Over Eight months after the heads of schools in the capital were first introduced to transgender identity and rights and sensitised on the needs of transgender students, 27 schools — including 25 government schools — have now been certified “trans-friendly”.
An awards ceremony marked this small milestone in a pilot project called ‘Purple Board’, aimed at making education accessible for transgender and gender non-conforming children, by addressing transphobia and identifying and eliminating trans-bullying. An award modelled on the flag representing the transgender community — with blue, pink and white horizontal stripes — were testimony to the baby steps taken by the schools towards trans-inclusivity.
The project was initiated by NGO Society for People’s Awareness Care and Empowerment (SPACE) in collaboration with the Delhi government’s Directorate of Education, with support from the Netherlands Embassy.
In October, the heads of schools had attended a workshop with the NGO, followed by workshops with nodal teachers. This was eventually extended to one-on-one interactions with students of classes IX-XII in over 4-5 workshops per school.

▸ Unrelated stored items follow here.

Calculated properties

Calculations on Zn7Al in Fm-3m with HSE06 yield a theoretical band-gap energy of 0.00 eV.

Calculations on ZrSiO4 in I41/amd (+4.5% biaxial strain in the (110) plane, other dimensions held) with vdW-DF-C09 yield a theoretical band-gap energy of 4.12 eV. Experimentally, unstrained ZrSiO4 (I41/amd) has a band gap of 7.1 eV (estimate from synchrotron-excited luminescence spectra).

Calculations on Pb4P2IBr in P2/m with LAK (remark: doubtful: the gap is so narrow that the bands may be crossed or inverted) yield a theoretical band-gap energy of 0.13 eV.

Calculations on Co6Zn3Si2Ge in Cmmm with HISS yield a theoretical band-gap energy of 0.00 eV.

With MS2, we obtain for Ba2CaSeO6 in Fm-3m a theoretical band-gap energy of 2.85 eV.

Calculations on ZnAlSbS in R3m with HSE06 yield a theoretical band-gap energy of 0.64 eV.

With GW (G₀W₀@r2SCAN), we obtain for KLaTl2I6 in R3 a theoretical band-gap energy of 4.99 eV.

With rMGGAC, we obtain for Si6GeC5 in P31m (+4.5% shear strain between [1-100] and [0001]) (remark: doubtful: the run may have ended in a false, metastable or unconverged electronic or spin state) a theoretical band-gap energy of 2.00 eV.

With LDA, we obtain for MgIn2Se4 in I-42m a theoretical band-gap energy of 0.88 eV.

With HSE06, we obtain for Cd2HgZn2Te5 in R3m a theoretical band-gap energy of 1.10 eV.

With rSCAN, we obtain for TiOs2Pb in Fm-3m a theoretical band-gap energy of 0.00 eV.

Calculations on BeCdZn2Se4 in R3m (on the lattice of BeCdZn2S4) with DSH+SOC yield a theoretical band-gap energy of 2.83 eV.

Calculations on CaCuTeF in P4/nmm with r²SCAN yield a theoretical band-gap energy of 2.22 eV.

With HSE06, we obtain for Pt4Al3GaGe4 in P-43m a theoretical band-gap energy of 0.00 eV.

Calculations on NiAs-type BaO in P63/mmc with DD-PBE0 yield a theoretical band-gap energy of 4.27 eV. In the lab, BaO (NaCl structure, Fm-3m) shows a band gap of 3.98 eV (2 K, direct, at X).

With PBEsol, we obtain for NaBaP in P-62m a theoretical band-gap energy of 0.80 eV.

Calculations on BeCd4Se5 in I-4 (on the lattice of BeHg4Se5) with HSE06 yield a theoretical band-gap energy of 1.88 eV.

With HSE06+D3, we obtain for PdO2 in P-3m1 a theoretical band-gap energy of 2.62 eV.

With r2SCAN+SOC, we obtain for Au2Ge2BiSb in Pm (+1% uniaxial strain along [001], other dimensions held) a theoretical band-gap energy of 0.00 eV.

Calculations on Hf2VS3Se3 in R3 with HSE06 yield a theoretical band-gap energy of 0.00 eV.

Calculations on Ca2MoO5 in C2 (at 9 GPa) with HSEsol yield a theoretical band-gap energy of 4.40 eV.

With HSEsol, we obtain for Zr2GaC in R-3m a theoretical band-gap energy of 0.00 eV.

With LMBJ, we obtain for ordered Cs0.5K0.5H in R3m a theoretical band-gap energy of 4.83 eV.

With r²SCAN, we obtain for Mn2GaSi in Immm a theoretical band-gap energy of 0.00 eV.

These workshops included sessions wherein SPACE transgender members sensitised students on the meaning of transgender and the ways in which school could be a difficult place for them.
According to Anjan Joshi, director of the organisation, the most revelatory activity was the “anonymous question box”.

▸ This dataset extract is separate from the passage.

Simulation summary

DFT (r2SCAN) gives V_O with NH added, near the amorphous HfO2/amorphous InGaZn4O7 interface (distance from interface 1 into the amorphous HfO2: 0.2 Å) (remark: one site in one model; one charge is only metastable; the glass itself may hold the carrier; the passivant doesn't stay bonded at the defect; includes a wider rearrangement of the stack; the same calculation in HSE06 missed its lab check) a defect level (+4/+3) above EV of a-InGaZn4O7 of 0.13 eV, a defect level (+3/+2) above EV of a-InGaZn4O7 of 1.44 eV and a defect level (+2/+1) above EV of a-InGaZn4O7 of 1.82 eV.

HISS gives near-interface oxygen vacancy in a-Al2O3/a-InGaZn4O7 (distance to interface 1 = 0.7 Å, in a-Al2O3, nearest neighbors 2 × Al, 1 × Zn) (remark: one site in one model; one charge is only metastable; includes a wider rearrangement of the stack; not converged with the cell's size; a lower structure may be missing; the same calculation in HSE06 missed its lab check) a defect level (+2/+1) above EV of a-InGaZn4O7 of 4.59 eV and a defect level (+2/0) above EV of a-InGaZn4O7 of 3.84 eV.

“We would ask the teacher to step out during the session and the children would slide into a box the questions they didn’t wish to ask in open. ‘Do transpeople have children?’ was one such question. Many children came out as trans in their anonymous messages. In the beginning, many school principals did not welcome the idea of conducting these workshops saying their schools do not have any trans-students. But there was not a single school in which a child didn’t come out to us as trans,” Joshi said.
On whether there was any resistance to the workshops by students, he said, “None at all. However, there were three other private schools whose allowed only the first workshop. They did not like the idea of interacting with children and dropped out of the project.”

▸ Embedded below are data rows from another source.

DFT results

NiRh3 (I4/mmm) | DFT (PBEsol) | incompressibility 271 GPa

| Compound | Symmetry | Case | Functional | Result | observed |
|---|---|---|---|---|---|
| Ga4Si3P3N13 | P-43n | - | HSE06 | theoretical direct band gap 4.33 eV | - |
| rhombohedral BiRbSe2 | R-3m | V_Se^×, Se-rich growth conditions | r²SCAN+rVV10 | ΔE_f 2.6 eV | - |
| wolframite-type nickel(II) molybdate | P2/c | - | r²SCAN+rVV10 | heat of formation -1.9 eV/atom | NiMoO4 (C2/m): formation enthalpy -251.3 kcal/mol (298 K) |
| orthorhombic Co11Fe7 | Cmmm | - | r²SCAN | heat of formation -0.2 eV/atom | - |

Salma, a class XII student of a Government Girls Senior Secondary School which has been certified transfriendly, said:
“When I saw transgender people, I wondered how they behaved differently. I later realised that they are just like us, and that they are merely expressing what they feel. Their feelings are different from the bodies they were born into. They should be able to study in the same schools as the rest of us and and feel secure,” she said.
Almost every principal present at the ceremony admitted they did not know what “transgender” meant before the workshops happened.
There are material steps which the schools have been urged to take — creating at least one unisex or gender neutral washroom in the school, putting up a chart on the school noticeboard stating that it is an “anti-transbullying school”, and setting up an anti-transbullying committee.